The first one is the escalating civil war in Ingushetia, a tiny republic neighboring Chechnya. The weekly news about assassinations and armed clashes there rarely make it to the pages and airwaves of the Moscow media (Nezavisimaya gazeta, May 15). The thoroughly corrupt clique of President Murat Zyazikov, installed by the Kremlin in May 2002, has antagonized the majority of the population and proclaims every opponent as “terrorist” (www.newsru.com, May 1; Vremya novostei, February 11). The second development is the fading control over Chechnya or, more precisely, over its overlord Ramzan Kadyrov, who used the interregnum in Moscow to expel his last remaining antagonist Sulim Yamadaev and disband his Vostok battalion, which formally answered to the Defense Ministry (Novaya gazeta, April 21). Kadyrov Jr. was very useful to Moscow for enforcing a modicum of brutal order in Chechnya, but now he is much more of a liability, and a hugely expensive one, considering his treatment of the reconstruction funds as his ransom fee. The third avenue of instability goes toward Georgia but has many side roads inside Russia, so President Mikhail Saakashvili has good reasons to argue that any attempt to annex Abkhazia or South Ossetia “would inevitably have repercussions in the North Caucasus” (RIA-Novosti, May 8). The fourth development is of an entirely different character and involves large-scale preparations for hosting the 2014 Winter Olympic games in Sochi. This high-profile “national project” involves so much dirty fighting for unaccountable funds that Semyon Vainshtok, former head of Transneft, had to resign from the Oilmpstroi company leaving the colossal construction projects in the hands of local mafia (Ezhednevny zhurnal, April 24).

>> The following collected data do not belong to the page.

Relaxed point defects in YThBe4Cu6 (P6/mmm)

Each is one defect in a periodic cell, named by the atoms that it adds and removes. Nearby atoms may have rearranged, and its site needn't be the most stable one. Unless it was free, the lattice is the bulk crystal's, which may come from another functional.

One Y vacancy (Be32Cu48Th8Y7), relaxed in r2SCAN:
95
Lattice="5.092 8.8196 0 5.092 -8.8196 0 0 0 -14.5896" pbc="T T T"
Cu 5.092 -4.423 -12.84
Cu 3.808 -2.198 -12.84
Cu 6.376 -2.198 -12.84
Cu 3.808 2.198 -12.84
Cu 6.376 2.198 -12.84
Cu 5.092 4.423 -12.84
Cu 3.803 -6.587 -12.73
Cu 1.289 -2.232 -12.73
Cu 2.578 0 -12.73
Cu 7.606 0 -12.73
Cu 1.289 2.232 -12.73
Cu 3.803 6.587 -12.73
Th 0 0 -11.088
Be 5.092 -2.94 -10.991
Be 5.092 2.94 -10.991
Be 5.092 -5.877 -10.92
Th 2.546 -4.41 -10.94
Be 2.548 -1.471 -10.92
Be 7.635 -1.471 -10.92
Th 5.092 0 -10.94
Be 2.548 1.471 -10.92
Be 7.635 1.471 -10.92
Th 2.546 4.41 -10.94
Be 5.092 5.877 -10.92
Cu 3.826 -6.626 -9.094
Cu 5.092 -4.406 -9.117
Cu 1.266 -2.193 -9.094
Cu 3.822 -2.207 -9.117
Cu 6.362 -2.207 -9.117
Cu 2.533 0 -9.094
Cu 7.651 0 -9.094
Cu 1.266 2.193 -9.094
Cu 3.822 2.207 -9.117
Cu 6.362 2.207 -9.117
Cu 5.092 4.406 -9.117
Cu 3.826 6.626 -9.094
Be 5.092 -5.857 -7.295
Y 2.546 -4.41 -7.295
Be 5.092 -2.94 -7.295
Be 2.565 -1.481 -7.295
Be 7.619 -1.481 -7.295
Y 0 0 -7.295
Y 5.092 0 -7.295
Be 2.565 1.481 -7.295
Be 7.619 1.481 -7.295
Be 5.092 2.94 -7.295
Y 2.546 4.41 -7.295
Be 5.092 5.857 -7.295
Cu 3.826 -6.626 -5.496
Cu 5.092 -4.406 -5.473
Cu 1.266 -2.193 -5.496
Cu 3.822 -2.207 -5.473
Cu 6.362 -2.207 -5.473
Cu 2.533 0 -5.496
Cu 7.651 0 -5.496
Cu 1.266 2.193 -5.496
Cu 3.822 2.207 -5.473
Cu 6.362 2.207 -5.473
Cu 5.092 4.406 -5.473
Cu 3.826 6.626 -5.496
Be 5.092 -5.877 -3.67
Be 2.548 -1.471 -3.67
Be 7.635 -1.471 -3.67
Be 2.548 1.471 -3.67
Be 7.635 1.471 -3.67
Be 5.092 5.877 -3.67
Th 2.546 -4.41 -3.65
Be 5.092 -2.94 -3.599
Th 5.092 0 -3.65
Be 5.092 2.94 -3.599
Th 2.546 4.41 -3.65
Th 0 0 -3.501
Cu 3.803 -6.587 -1.859
Cu 1.289 -2.232 -1.859
Cu 2.578 0 -1.859
Cu 7.606 0 -1.859
Cu 1.289 2.232 -1.859
Cu 3.803 6.587 -1.859
Cu 5.092 -4.423 -1.75
Cu 3.808 -2.198 -1.75
Cu 6.376 -2.198 -1.75
Cu 3.808 2.198 -1.75
Cu 6.376 2.198 -1.75
Cu 5.092 4.423 -1.75
Be 5.092 -6.138 0
Y 2.546 -4.41 0
Be 5.092 -2.94 0
Be 2.323 -1.341 0
Be 7.861 -1.341 0
Y 5.092 0 0
Be 2.323 1.341 0
Be 7.861 1.341 0
Be 5.092 2.94 0
Y 2.546 4.41 0
Be 5.092 6.138 0

One Th vacancy (Be32Cu48Th7Y8), relaxed in r2SCAN:
95
Lattice="5.092 8.8196 0 5.092 -8.8196 0 0 0 -14.5896" pbc="T T T"
Y 2.546 -4.41 -14.57
Y 5.092 0 -14.57
Y 2.546 4.41 -14.57
Be 5.092 -2.94 -14.549
Be 5.092 2.94 -14.549
Y 0 0 -14.409
Cu 3.808 -6.596 -12.831
Cu 1.284 -2.224 -12.831
Cu 2.568 0 -12.831
Cu 7.616 0 -12.831
Cu 1.284 2.224 -12.831
Cu 3.808 6.596 -12.831
Cu 5.092 -4.42 -12.728
Cu 3.81 -2.2 -12.728
Cu 6.374 -2.2 -12.728
Cu 3.81 2.2 -12.728
Cu 6.374 2.2 -12.728
Cu 5.092 4.42 -12.728
Be 5.092 -6.266 -10.942
Th 2.546 -4.41 -10.942
Be 5.092 -2.94 -10.942
Be 2.212 -1.277 -10.942
Be 7.972 -1.277 -10.942
Th 5.092 0 -10.942
Be 2.212 1.277 -10.942
Be 7.972 1.277 -10.942
Be 5.092 2.94 -10.942
Th 2.546 4.41 -10.942
Be 5.092 6.266 -10.942
Cu 5.092 -4.42 -9.157
Cu 3.81 -2.2 -9.157
Cu 6.374 -2.2 -9.157
Cu 3.81 2.2 -9.157
Cu 6.374 2.2 -9.157
Cu 5.092 4.42 -9.157
Cu 3.808 -6.596 -9.053
Cu 1.284 -2.224 -9.053
Cu 2.568 0 -9.053
Cu 7.616 0 -9.053
Cu 1.284 2.224 -9.053
Cu 3.808 6.596 -9.053
Y 0 0 -7.475
Be 5.092 -5.86 -7.282
Y 2.546 -4.41 -7.314
Be 5.092 -2.94 -7.335
Be 2.563 -1.48 -7.282
Be 7.621 -1.48 -7.282
Y 5.092 0 -7.314
Be 2.563 1.48 -7.282
Be 7.621 1.48 -7.282
Be 5.092 2.94 -7.335
Y 2.546 4.41 -7.314
Be 5.092 5.86 -7.282
Cu 3.82 -6.617 -5.495
Cu 5.092 -4.405 -5.498
Cu 1.272 -2.203 -5.495
Cu 3.824 -2.208 -5.498
Cu 6.36 -2.208 -5.498
Cu 2.544 0 -5.495
Cu 7.64 0 -5.495
Cu 1.272 2.203 -5.495
Cu 3.824 2.208 -5.498
Cu 6.36 2.208 -5.498
Cu 5.092 4.405 -5.498
Cu 3.82 6.617 -5.495
Be 5.092 -5.88 -3.647
Th 2.546 -4.41 -3.647
Be 5.092 -2.94 -3.647
Be 2.546 -1.47 -3.647
Be 7.638 -1.47 -3.647
Th 0 0 -3.647
Th 5.092 0 -3.647
Be 2.546 1.47 -3.647
Be 7.638 1.47 -3.647
Be 5.092 2.94 -3.647
Th 2.546 4.41 -3.647
Be 5.092 5.88 -3.647
Cu 3.82 -6.617 -1.8
Cu 5.092 -4.405 -1.797
Cu 1.272 -2.203 -1.8
Cu 3.824 -2.208 -1.797
Cu 6.36 -2.208 -1.797
Cu 2.544 0 -1.8
Cu 7.64 0 -1.8
Cu 1.272 2.203 -1.8
Cu 3.824 2.208 -1.797
Cu 6.36 2.208 -1.797
Cu 5.092 4.405 -1.797
Cu 3.82 6.617 -1.8
Be 5.092 -5.86 -0.012
Be 2.563 -1.48 -0.012
Be 7.621 -1.48 -0.012
Be 2.563 1.48 -0.012
Be 7.621 1.48 -0.012
Be 5.092 5.86 -0.012

One Cu vacancy (Be32Cu47Th8Y8), relaxed in r2SCAN:
95
Lattice="5.092 8.8196 0 5.092 -8.8196 0 0 0 -14.5896" pbc="T T T"
Be 5.058 -5.882 -14.583
Y 2.546 -4.365 -14.571
Be 5.111 -2.936 -14.582
Be 7.638 -1.506 -14.579
Y 5.112 -0.008 -14.565
Y 10.163 -0.008 -14.565
Be 7.638 1.512 -14.586
Be 5.125 2.937 -14.583
Y 2.546 4.378 -14.562
Be 5.073 5.884 -14.582
Be 2.546 1.368 -14.549
Cu 3.82 -6.609 -12.776
Cu 5.093 -4.41 -12.785
Cu 6.364 -2.209 -12.762
Cu 1.278 -2.134 -12.805
Cu 3.813 -2.134 -12.805
Be 2.546 -0.052 -12.791
Cu 7.638 0.006 -12.782
Cu 1.282 2.141 -12.797
Cu 3.809 2.141 -12.797
Cu 6.364 2.211 -12.776
Cu 5.091 4.409 -12.785
Cu 3.819 6.611 -12.762
Be 5.101 -2.917 -10.954
Be 2.546 -1.496 -10.958
Be 5.083 5.902 -10.954
Be 5.039 -5.848 -10.95
Th 2.546 -4.393 -10.947
Be 7.638 -1.454 -10.947
Th 0.104 0.061 -10.927
Th 4.988 0.061 -10.927
Be 7.638 1.449 -10.943
Be 5.144 2.972 -10.95
Th 2.546 4.304 -10.948
Cu 3.821 -6.61 -9.096
Cu 6.365 -6.602 -9.093
Cu 5.091 -4.406 -9.108
Cu 1.28 -2.203 -9.11
Cu 3.812 -2.203 -9.11
Cu 6.359 -2.197 -9.117
Cu 2.546 0.003 -9.057
Cu 7.638 0.007 -9.119
Cu 3.818 2.217 -9.093
Cu 6.362 2.21 -9.096
Cu 5.092 4.414 -9.108
Cu 3.824 6.622 -9.117
Be 5.1 -5.87 -7.293
Y 7.638 -4.37 -7.314
Be 5.072 -2.939 -7.305
Be 2.546 -1.514 -7.287
Be 7.638 -1.442 -7.308
Y 5.091 -0.004 -7.298
Be 7.638 1.449 -7.302
Be 2.546 1.506 -7.323
Be 5.084 2.95 -7.293
Y 7.638 4.39 -7.294
Be 5.112 5.88 -7.305
Y 5.093 8.816 -7.298
Cu 3.82 -6.616 -5.492
Cu 5.094 -4.407 -5.487
Cu 3.82 -2.207 -5.479
Cu 6.365 -2.203 -5.501
Cu 8.911 -2.203 -5.501
Cu 2.546 0.003 -5.522
Cu 7.638 0.001 -5.482
Cu 1.276 2.21 -5.5
Cu 3.815 2.21 -5.5
Cu 6.363 2.203 -5.492
Cu 5.089 4.412 -5.487
Cu 6.364 6.612 -5.479
Be 2.546 -1.455 -3.653
Be 2.546 1.475 -3.65
Be 5.105 -5.884 -3.644
Th 2.546 -4.407 -3.639
Be 5.104 -2.94 -3.645
Be 7.638 -1.476 -3.647
Th 0.002 0.002 -3.641
Th 5.09 0.002 -3.641
Be 7.638 1.466 -3.645
Be 5.079 2.936 -3.644
Th 2.546 4.402 -3.638
Be 5.079 5.88 -3.645
Cu 3.817 -6.612 -1.811
Cu 5.096 -4.411 -1.796
Cu 3.824 -2.203 -1.807
Cu 6.369 -2.21 -1.8
Cu 8.907 -2.21 -1.8
Cu 2.546 0.005 -1.825
Cu 7.638 -0.001 -1.789
Cu 1.273 2.199 -1.769
Cu 3.819 2.199 -1.769
Cu 6.367 2.208 -1.811
Cu 5.087 4.409 -1.796
Cu 6.36 6.616 -1.807
Be 2.546 -1.401 -0.028

One Be vacancy (Be31Cu48Th8Y8), relaxed in r2SCAN:
95
Lattice="5.092 8.8196 0 5.092 -8.8196 0 0 0 -14.5896" pbc="T T T"
Be 5.092 -5.88 -14.562
Be 2.548 -1.469 -14.586
Be 7.636 -1.469 -14.586
Be 5.092 2.938 -14.586
Y 2.56 4.418 -14.575
Y 7.624 4.418 -14.575
Be 5.092 5.88 -14.582
Y 5.092 8.803 -14.575
Cu 5.092 -4.406 -12.8
Cu 1.274 -2.204 -12.768
Cu 3.819 -2.206 -12.784
Cu 6.365 -2.206 -12.784
Cu 8.91 -2.204 -12.768
Cu 2.545 0.001 -12.784
Cu 7.639 0.001 -12.784
Cu 1.277 2.203 -12.8
Cu 3.818 2.205 -12.784
Cu 6.366 2.205 -12.784
Cu 8.907 2.203 -12.8
Cu 5.092 4.409 -12.768
Th 5.092 -8.709 -10.942
Th 2.642 -4.465 -10.942
Th 7.542 -4.465 -10.942
Be 5.092 -2.88 -10.942
Be 2.527 -1.481 -10.942
Be 7.657 -1.481 -10.942
Th 5.092 0 -10.942
Be 2.598 1.44 -10.942
Be 7.586 1.44 -10.942
Be 5.092 2.961 -10.942
Be 5.092 5.88 -10.942
Cu 5.092 -4.406 -9.085
Cu 1.274 -2.204 -9.116
Cu 3.819 -2.206 -9.1
Cu 6.365 -2.206 -9.1
Cu 8.91 -2.204 -9.116
Cu 2.545 0.001 -9.1
Cu 7.639 0.001 -9.1
Cu 1.277 2.203 -9.085
Cu 3.818 2.205 -9.1
Cu 6.366 2.205 -9.1
Cu 8.907 2.203 -9.085
Cu 5.092 4.409 -9.116
Be 5.092 -5.88 -7.322
Be 5.092 -2.929 -7.289
Be 2.548 -1.469 -7.298
Be 7.636 -1.469 -7.298
Y 5.092 0 -7.295
Be 2.556 1.464 -7.289
Be 7.628 1.464 -7.289
Be 5.092 2.938 -7.298
Y 2.56 4.418 -7.309
Y 7.624 4.418 -7.309
Be 5.092 5.88 -7.302
Y 5.092 8.803 -7.309
Cu 3.821 -6.614 -5.505
Cu 6.363 -6.614 -5.505
Cu 5.092 -4.412 -5.505
Cu 1.272 -2.205 -5.493
Cu 3.818 -2.206 -5.487
Cu 6.366 -2.206 -5.487
Cu 2.544 -0.001 -5.487
Cu 7.64 -0.001 -5.487
Cu 3.819 2.207 -5.487
Cu 6.365 2.207 -5.487
Cu 5.092 4.411 -5.493
Cu 3.82 6.614 -5.493
Th 5.092 -8.816 -3.647
Be 5.092 -5.88 -3.647
Th 2.549 -4.412 -3.647
Th 7.635 -4.412 -3.647
Be 5.092 -2.949 -3.647
Be 2.542 -1.472 -3.647
Be 7.642 -1.472 -3.647
Th 5.092 0 -3.647
Be 2.538 1.475 -3.647
Be 7.646 1.475 -3.647
Be 5.092 2.944 -3.647
Be 5.092 5.88 -3.647
Cu 3.821 -6.614 -1.79
Cu 6.363 -6.614 -1.79
Cu 5.092 -4.412 -1.79
Cu 1.272 -2.205 -1.802
Cu 3.818 -2.206 -1.808
Cu 6.366 -2.206 -1.808
Cu 2.544 -0.001 -1.808
Cu 7.64 -0.001 -1.808
Cu 3.819 2.207 -1.808
Cu 6.365 2.207 -1.808
Cu 5.092 4.411 -1.802
Cu 3.82 6.614 -1.802
Be 5.092 -2.929 -0.006
Y 5.092 0 0
Be 2.556 1.464 -0.006
Be 7.628 1.464 -0.006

There is some awareness in the Kremlin of the new risks of crisis transformation in the North Caucasus, and the new two-headed court has started with the easiest task: replacing the ineffectual Stavropol Krai governor Aleksandr Chernogorov with Valery Gaevsky, who worked as a deputy to Minister for Regional Development Dmitri Kozak (Kommersant, May 17). Another appointment appears potentially more problematic: Vladimir Ustinov, former Justice Minister, became the presidential envoy in the Southern federal district, replacing Grigory Rapota, who was moved to the Volga district. For three years since autumn 2004, it was Dmitri Kozak who firmly and attentively managed every conflict in the Southern district, removing most corrupt leaders from Dagestan to Adygeya. His departure to Moscow in September 2007 noticeably weakened federal control. Kozak did not receive any promotion in the new government, as had been widely expected, but now Ustinov brings a very different management style to the North Caucasus. Some commentators expect that his prime interest will be in the multibillion ruble Olympic project, since he had started his career in Sochi (www.gazeta.ru, May 16). There is, however, another twist to this tale. During his term as Prosecutor General, Ustinov orchestrated the destruction of the Yukos oil company and the imprisonment of its owner Mikhail Khodorkovsky, while developing close ties with Sechin and other siloviki who were behind this prosecution (The Sunday Times, May 18). Now Ustinov might build local alliances with the FSB and the military, which are hugely irritated by Kadyrov Jr. and seek to cut him down to size.
The peculiar feature of the local balance of political forces is that the military muscle in the North Caucasus has been seriously strengthened, and the deployment of the two mountain brigades in Dagestan and Karachaevo-Cherkessia adds more punch. At the same time, however, the military leadership in Moscow now includes a Commander-in-Chief who has no experience whatsoever, a Defense Minister who is dealing exclusively with the money flow, a Chief of the General Staff who has never commanded a regiment and is consumed by bureaucratic infighting, and a Secretary of the Security Council, who is the former head of the FSB. Nobody in this group has any idea about fighting local wars, and Medvedev’s first presidential visit to a missile division (where he did not cut a very convincing figure) only confirmed this deficiency (Kommersant, May 16).
Perhaps the last thing Medvedev wants to see in his first 100 days is a Caucasian war reverberating from Abkhazia to Dagestan. Power-holders in this region, however, know first hand that war is a continuation of politics and are very sensitive to the weakness of the experimental division of power in Moscow. Just because the Kremlin does not know how to control its own military does not mean that those local power holders would remain idle, since it does not make much sense for them to sit back and wait until the Medvedev-Putin tandem is ready. Medvedev may fancy himself to be Putin’s peer in bureaucratic intrigue but there is more to leadership than cadre reshuffling.